Thursday, March 13, 2008

Afghan mission cost raises questions

This is from the Star. The costs may raise questions but be assured that the Liberals and Conservatives will duly pass the Afghan motion before they are questioned. Perhaps when the figures eventually come out the Liberals will baa baaa like the meek little lambs they are.
It is interesting that there is very little criticism of spending on Afghanistan. Not only is there a huge military expenditure but much of our reconstruction aid is going into a situation where corruption could very well steer much of the aid into politicians and warlords pockets.


Afghan mission cost raises questions
TheStar.com - Canada - Afghan mission cost raises questions


. But motion to extend participation to 2011 expected to pass today

March 13, 2008
Allan Woods
Ottawa Bureau

OTTAWA–Parliament will not learn the estimated cost of extending Canada's Afghanistan mission to 2011 until well after voting today on a government motion, a senior military official says.

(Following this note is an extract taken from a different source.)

{"compound": "Al4H3N5", "space_group": "P3", "system": "temp. 300 K", "method": "ML-r2SCAN meta-GGA", "heat-capacity-weighted phonon–phonon linewidth in per cent of frequency": 1.26}
{"compound": "InScSnTe4", "space_group": "P-3m1", "system": "temp. 300 K", "method": "ML-r²SCAN+rVV10", "heat-capacity-weighted phonon–phonon linewidth in per cent of frequency": 2.56}
{"compound": "Ba4MnFe7O14", "space_group": "P21/c", "system": "at 300 K", "method": "ML-r²SCAN+U", "heat-capacity-weighted phonon–phonon linewidth in per cent of frequency": 3.43}
{"compound": "AgAlGeS4", "space_group": "I-4", "system": "temp. 300 K", "method": "ML-r²SCAN+rVV10", "heat-capacity-weighted phonon–phonon linewidth in per cent of frequency": 2.28}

The official, speaking to reporters on background, said the Canadian Forces are examining the incremental costs of the mission from February 2009 to December 2011, but final figures will remain under wraps for some time.

"Part of the business of putting this before the government is that there's a cost analysis being done," the official said. "I would suspect that once the mission is approved, if it is, that those figures would then become available."

The motion appears set to pass with the support of a majority of MPs from the Conservative government and the Liberal opposition. The Bloc Québécois opposes staying in Kandahar past February 2009 when the current commitment ends, and the NDP has advocated an immediate pullout.

The suggestion that the military has already planned the six-month troop rotations through 2011 without a fairly specific idea of the total costs of a prolonged stay in Kandahar is not credible, NDP defence critic Dawn Black said.

"The military is very good at planning. They plan everything," said Black (New Westminster-Coquitlam).

Heading into the vote without an estimated price tag is like asking parliamentarians to send a "blank cheque to the military," she said.

The issue of military costs in Afghanistan became an issue this week when Montreal's La Presse reported that the Canadian Forces appear set to overshoot their budget for the NATO mission by $1-billion this year, according to military estimates released under the Access to Information Act. That would be the largest cost overrun since Canadian soldiers deployed to Afghanistan in the 2001-02 fiscal year, the government figures show.

Also yesterday, Foreign Affairs Minister Maxime Bernier expressed confidence Canada would receive the 1,000 additional troops from a NATO country to bolster efforts in Kandahar province – a key condition of the mission extension.

He said he received assurances in Brussels last week at a meeting of NATO foreign ministers.